Big Trouble in Little China (John Carpenter / U.S., 1986):

A film to embody the Eighties, and justify them. John Carpenter in Spielberg-Lucas turf, he surveys the perils and wholeheartedly forges ahead, the analysis is given in a droll exchange between Kurt Russell and Dennis Dun: "Hollow?" "Hollow." "Fuck it." (Or, more poetically: "The darkest magic, my soul swims in it.") Set in San Francisco, the tale is spun by Victor Wong, who lends it the proper gleam by summoning a miniature lighting bolt to a Doubting Thomas, the rest is pure play. Russell is a truck driver who's taken swagger lessons from John Wayne, Dun is a Chinatown restaurateur searching for his kidnapped fiancée, an emerald-eyed supermodel; an early chase gives a pellucid view of the city and a detour into misty alleys locates the overflowing caldron of genres within it, a street melee rages on until a trio of wire-fu divinities descends from the heavens to dice through the warring factions.
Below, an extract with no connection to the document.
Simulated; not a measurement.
{"material": "amorphous Si₀.₆Zr₀.₄O₁.₇₁N₀.₁₉ on 4H-SiC", "family": "amorphous insulators on GaN and silicon carbide", "design": {"channel": "4H-SiC", "host": "Si", "guest": "Zr", "share": 0.4, "nitrogen": 0.1}, "what": "one periodic stack of amorphous Si₀.₆Zr₀.₄O₁.₇₁N₀.₁₉ and 4H-SiC(0001), with two interfaces", "formula": "Zr14C120H24N8O70Si141", "method": "Quenched from the melt with the learned potential PET-MAD, and partly relaxed in r²SCAN with the channel's inner planes held. The barriers use this stack's line-up, HSE06 edges for the channel, and dielectric-dependent PBE0 edges for the vibrating glass. The channel is two mirrored halves, whose backs are capped with hydrogen and face each other across a gap.", "check_against_measurements": {"summary": "Barriers for holes were compared with 18 photoemission values from three groups, mostly of simple oxides on GaN. A change of insulator within one group's values was 0.63 eV off, against 1.03 eV for predicting no change, but among the metal oxides alone it was hardly better than predicting no change. Barriers for electrons failed the same check (1.6 eV off, no better than no change), and oxynitrides, the interface's own dipole and the other properties are unchecked.", "properties": {"barrier for holes": {"bar": "missed, with an error in a change of 0.63 eV, where 0.5 was allowed and predicting no change gives 1.03", "least_change_taken_as_resolved": "0.65 eV"}}, "failed": {"barrier for electrons": "an error in a change of 1.63 eV, against a bar of 0.50 and 1.60 for predicting no change"}}, "known_limit": "Against 12 measured cases on GaN and SiC, ten of this method's conduction edges were within about 0.8 eV, as often high as low. MgO's was about 3 eV too low, and that of an oxide of Al and Ti 1.5 eV too high. So a change in the barrier for electrons between insulators was no better than predicting none.", "caveats": ["By our own rule, a cell is partly crystallised if its cations' strongest Bragg peak is over half a perfect crystal's. Glassy ones have 0.15 to 0.4 of it, and some lie between.", "The hybrid's gaps of these glasses can miss those of real films by about 2 eV either way. Silica's is 9.9 eV against a measured 8.9 (Afanas'ev and Stesmans, 2000), and MgO's barriers on GaN are 2.3 eV for holes and 0.1 for electrons, against a measured 1.2 and 2.8 (Supardan and colleagues, 2019)."], "against_photoemission": "This very pair wasn't compared. In the check's SiO₂ on 4H-SiC, the insulator's conduction edge over the channel's valence edge is 0.13 eV above one group's measured value, and the 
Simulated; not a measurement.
{"formula": "Ba8PtSi2O14", "space_group": "C2/m", "property": "Pockels effect", "method": {"name": "the symmetry of the structure as r²SCAN relaxed it, within 0.03 Å", "program": "dft", "known_error": "It is exact for that structure, but the relaxation can lose a weak distortion, and can't find one that the starting structure's symmetry forbids."}, "notes": ["The values leave out spin–orbit coupling.", "The remaining notes are on the crystal's structure and ground state.", "In our tests on compounds of Rh, Ir, Pd, Pt or Au with oxygen or a halogen, the gap in r²SCAN was typically 30 to 50% narrower than HSE06's, which may itself be too wide."], "structure": {"cell": {"a": 20.067, "b": 5.995, "c": 7.517, "beta": 111.21}, "sites": [["Ba", "4i", 0.0942, 0, 0.4643], ["Ba", "4i", 0.1685, 0, 0.991], ["Ba", "4i", 0.3166, 0, 0.7008], ["Ba", "4i", 0.4775, 0, 0.1988], ["Pt", "2a", 0, 0, 0], ["Si", "4i", 0.3301, 0, 0.2913], ["O", "4i", 0.036, 0, 0.7694], ["O", "4i", 0.3296, 0, 0.0738], ["O", "4i", 0.4108, 0, 0.4535], ["O", "8j", 0.0782, 0.2284, 0.1362], ["O", "8j", 0.2114, 0.2764, 0.6779]], "relaxed_in": "r²SCAN", "starting_structure": "a guess, made by putting other elements into another crystal's structure, and relaxing or resizing it with learned potentials"}, "values": {"largest_r_pm_per_V": 0.0, "largest_n3r_pm_per_V": 0.0, "largest_n3r_over_the_permittivity_along_the_field_pm_per_V": 0.0}, "ground_state": {"method": "r²SCAN", "program": "dft", "energy_above_hull_meV_per_atom": 0, "magnetic_order": "none"}, "notes_on_the_results": {"notes": ["It is zero, since the crystal has an inversion centre.", "The remaining notes are on the crystal's structure and ground state.", "The crystal's relaxation began in space group C2 with 25 atoms in the primitive cell, and ended within 0.03 Å of the higher symmetry of space group C2/m."]}}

The villain (James Hong) appears first as a smirky hobo, then resplendent in Ming the Merciless robes, then a pissy Methusela in a wheelchair, yearning to be made flesh following millenniums as an apparition; the heroes enter a warehouse and end up in the "Hell of Upside Down Souls" ("the Chinese have a lot of hells"), while Kim Cattrall breezes through to buttress Only Angels Have Wings in Carpenter's pop magpie foundations, which also include Year of the Dragon, Blood Alley, The Magic Blade, Hair-Raising Hare, etc. W.D. Richter worked on the screenplay, and Russell lovingly evokes the spirit of The Adventures of Buckaroo Banzai Across the 8th Dimension by firing his gun into the air before a showdown and getting knocked unconscious by falling debris; for the rest, Richter's loopy jokes receive Carpenter's unerring formalist elegance, the villain's lair has a cocktail lounge where the intrepid warriors mix magic potion and neon skulls adorn sinister subterranean ceremonies. Naturally, it took the rise of post-modernism in the next decade for people to notice the greatness in it, but Carpenter at once understood the complex layering of pop imagery, and was off to make We Live. Cinematography by Dean Cundey. With Kate Burton, Donald Li, Carter Wong, and Suzee Pai.